--- Things to do ---
**1)** According to the passage on argumentative essays, in what three ways might your instructor handle the sources? List them all.
**2)** What does the passage on argumentative essays say on these points?
(a) What is the thesis often called in an argument paper?
(b) What is the smallest number of valid counterarguments that a strong, debatable claim has?
(c) Which three sub-claims are given for the claim that Houston is attracting new residents?
**3)** Does each statement agree with the passage on argumentative essays? Answer yes or no and quote the words that decide it.
(a) An argumentative essay needs the basic components only if you are asked to do additional research.
(b) Sub-claims are part of a closed thesis statement.
(c) An open thesis statement includes sub-claims.

--- Document passage ---
When you are tasked with crafting an argumentative essay, it is likely that you will be expected to craft your argument based upon a given number of sources–all of which should support your topic in some way. Your instructor might provide these sources for you, ask you to locate these sources, or provide you with some sources and ask you to find others. Whether or not you are asked to do additional research, an argumentative essay should contain the following basic components.
Claim: What Do You Want the Reader to Believe?
In an argument paper, the thesis is often called a claim. This claim is a statement in which you take a stand on a debatable issue. A strong, debatable claim has at least one valid counterargument, an opposite or alternative point of view that is as sensible as the position that you take in your claim. In your thesis statement, you should clearly and specifically state the position you will convince your audience to adopt. One way to accomplish this is via either a closed or open thesis statement.
A closed thesis statement includes sub-claims or reasons why you choose to support your claim.
The city of Houston has displayed a commitment to attracting new residents by making improvements to its walkability, city centers, and green spaces.
In this instance, walkability, city centers, and green spaces are the sub-claims, or reasons, why you would make the claim that Houston is attracting new residents.
An open thesis statement does not include sub-claims and might be more appropriate when your argument is less easy to prove with two or three easily-defined sub-claims.
The city of Houston is a vibrant metropolis due to its walkability, city centers, and green spaces.

--- Dataset section ---
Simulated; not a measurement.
{"formula": "FeSc(AsO4)2", "space_group": "I-4m2", "property": "dielectric response", "method": {"name": "r²SCAN+U (U = 2.5 eV on Fe) finite displacements for the vibrations and the Born charges, by forces and Berry phases, and HSE06 perturbation theory for the electronic permittivity, at 0 K, in its magnetic order and averaged over that order's domains", "program": "dft", "known_error": "In our tests of this method on magnetic insulators in which HSE06 gave a value, most of them with a U, the electronic permittivity was typically 5% from the measured one (12 crystals, whose mean errors reached 10%), and the static one typically 7% (15, many measured at room temperature, whose mean errors reached 21%)."}, "notes": ["Perturbation theory here doesn't take r²SCAN with spin, so the electronic permittivity is HSE06's, on the same structure.", "The indices and the reflectance, at normal incidence, hold well below the gap and above the vibrations, and the polarisability is by Clausius and Mossotti's relation. A single permittivity is a mean over directions, and the single index and the reflectance follow from the mean electronic permittivity. The principal indices are listed lowest first, and the birefringence is their spread.", "Tensors have x along a and y in the plane of a and b, and a Born tensor is that of the atom at its site's listed position, with a row for each direction of the field. An element's sites are numbered in the structure's order.", "The listed frequencies are harmonic, at Γ and transverse, with each degenerate set given once. Stability away from Γ wasn't calculated.", "The static permittivity is for a cell that keeps its shape, so it leaves out any part from a piezoelectric strain.", "The remaining notes are on the crystal's structure and ground state.", "In our tests on oxides, the gap in r²SCAN with a U missed measured ones by 0.5 eV on average, and was about as often too wide as too narrow.", "r²SCAN+U can choose the wrong magnetic order, or give one to a crystal that really has none."], "structure": {"cell": {"a": 6.626, "c": 6.107}, "sites": [["Fe", "2a", 0, 0, 0], ["Sc", "2c", 0, 0.5, 0.25], ["As", "2b", 0, 0, 0.5], ["As", "2d", 0, 0.5, 0.75], ["O", "8i", 0.1871, 0, 0.6855], ["O", "8i", 0.3095, 0, 0.0656]], "relaxed_in": "r²SCAN+U (U = 2.5 eV on Fe)", "starting_structure": "a calculated one from the Alexandria database"}, "values": {"static_permittivity": 19.2, "electronic_permittivity": 4.14, "ionic_permittivity": 15.0, "refractive_index": 2.03, "principal_refractive_indices": [1.977, 1.977, 2.143], "birefringence": 0.166, "reflectance_below_the_gap": 0.116, "electronic_polarisability_Å3_per_formula_unit": 16.4, "static_permittivity_tensor": [[15.8, 0, 0], [0, 15.8, 0], [0, 0, 26.0]], "electronic_permittivity_tensor": [[3.91, 0, 0], [0, 3.91, 0], [0, 0, 4.59]], "born_charges_e": [{"site": "Fe", "mean": 4.35, "tensor": [[4.32, 0, 0], [0, 4.32, 0], [0, 0, 4.39]]}, {"site": "Sc", "mean": 4.15, "tensor": [[4.34, 0, 0], [0, 4.34, 0], [0, 0, 3.79]]}, {"site": "As1", "mean": 3.87, "tensor": [[3.28, 0, 0], [0, 3.28, 0], [0, 0, 5.06]]}, {"site": "As2", "mean": 4.08, "tensor": [[3.76, 0, 0], [0, 3.76, 0], [0, 0, 4.71]]}, {"site": "O1", "mean": -2.04, "tensor": [[-2.71, 0, -0.46], [0, -1.08, 0], [-0.41, 0, -2.32]]}, {"site": "O2", "mean": -2.08, "tensor": [[-2.94, 0, -0.68], [0, -1.12, 0], [-0.41, 0, -2.17]]}], "infrared_active_frequencies_cm-1": [129, 129, 152, 216, 241, 288, 294, 320, 327, 434, 451, 525, 767, 836, 839, 912], "permittivity_that_each_adds": [1.35, 4.19, 0.02, 4.1, 1.48, 1.47, 0.96, 0.0, 0.13, 0.03, 0.22, 0.0, 0.75, 0.2, 0.07, 0.06], "other_optical_frequencies_cm-1": [93, 215, 222, 357, 373, 489, 862, 929], "highest_polar_longitudinal_frequency_cm-1": 962}, "ground_state": {"method": "r²SCAN+U", "program": "dft", "energy_above_hull_meV_per_atom": 54, "magnetic_order": "antiferromagnetic"}, "notes_on_the_results": {"notes": ["Of the 15.0 that the ions add to the mean permittivity, 4.19 comes from the vibration at 129 cm⁻¹ (kinetic energy 76% Fe and 12% O), 4.10 from that at 216 cm⁻¹ (49% Fe, 26% O, 14% As and 10% Sc) and 1.48 from that at 241 cm⁻¹ (38% As, 32% O and 29% Sc). The lowest vibration that adds 0.1 or more is at 129 cm⁻¹ (71% O and 20% Fe), and adds 1.35. The polar vibrations' mean frequency, weighted by what each adds and taken over inverse squares, is 177 cm⁻¹.", "The lowest optical vibration's kinetic energy is 100% O, and the highest one's 100% O.", "For comparison, the crystal was relaxed again and calculated wholly in PBEsol, with a U of 3.5 eV on Fe. Its volume there is the same. Its gap on the k-mesh is then 2.19 eV. That gives a mean electronic permittivity of 5.22 and a static one of 20.0, with the lowest vibration at 82 cm⁻¹. That relaxation, and any run in PBEsol with phonons or Berry phases, count in this record's times, but not in its values."]}, "run_times": {"this_property": ["r²SCAN+U finite-difference Γ-point phonons with their ground state (24 atoms, 48 k-points, spin-polarised): 8.7 min on 16 vCPUs (Intel Xeon).", "r²SCAN+U single point with Berry-phase polarisation, 21 runs (24 atoms, 108 k-points, spin-polarised): 17 to 46 s each on 16 vCPUs, summing to 12 min.", "HSE06 single point (24 atoms, 18 k-points, spin-polarised): 42 s on 16 vCPUs (AMD EPYC).", "HSE06 DFPT permittivity and Born charges with their ground state (24 atoms, 18 k-points, further k-points of its own for the field's response, spin-polarised): 3.6 min on 32 vCPUs (AMD EPYC).", "PBEsol+U single point (24 atoms, 32 k-points, spin-polarised): 22 s on 4 vCPUs (AMD EPYC).", "PBEsol+U single point (24 atoms, 144 k-points, spin-polarised): 27 s on 16 vCPUs (Intel Xeon).", "PBEsol+U relaxation (24 atoms, 32 k-points, spin-polarised, 6 steps): 14 s on 16 vCPUs (AMD EPYC).", "PBEsol+U single point with band energies, 2 runs (24 atoms, 144 k-points, spin-polarised): 26 s (bands at 12 k-points) and 41 s (bands at 64 k-points) on 16 vCPUs (AMD EPYC).", "PBEsol+U DFPT Γ-point phonons, permittivity and Born charges with their ground state (24 atoms, 48 k-points, further k-points of its own for the field's response, spin-polarised): 2.1 min on 16 vCPUs (AMD EPYC).", "Together these used 8.6 vCPU-hours."]}}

--- Exercise results ---
**1)**
- Provide the sources for you
- Ask you to locate the sources
- Provide you with some sources and ask you to find others

**2)**
(a) A claim
(b) One
(c) Walkability, city centers, and green spaces

**3)**
(a) No: "Whether or not you are asked to do additional research, an argumentative essay should contain the following basic components."
(b) Yes: "A closed thesis statement includes sub-claims"
(c) No: "An open thesis statement does not include sub-claims"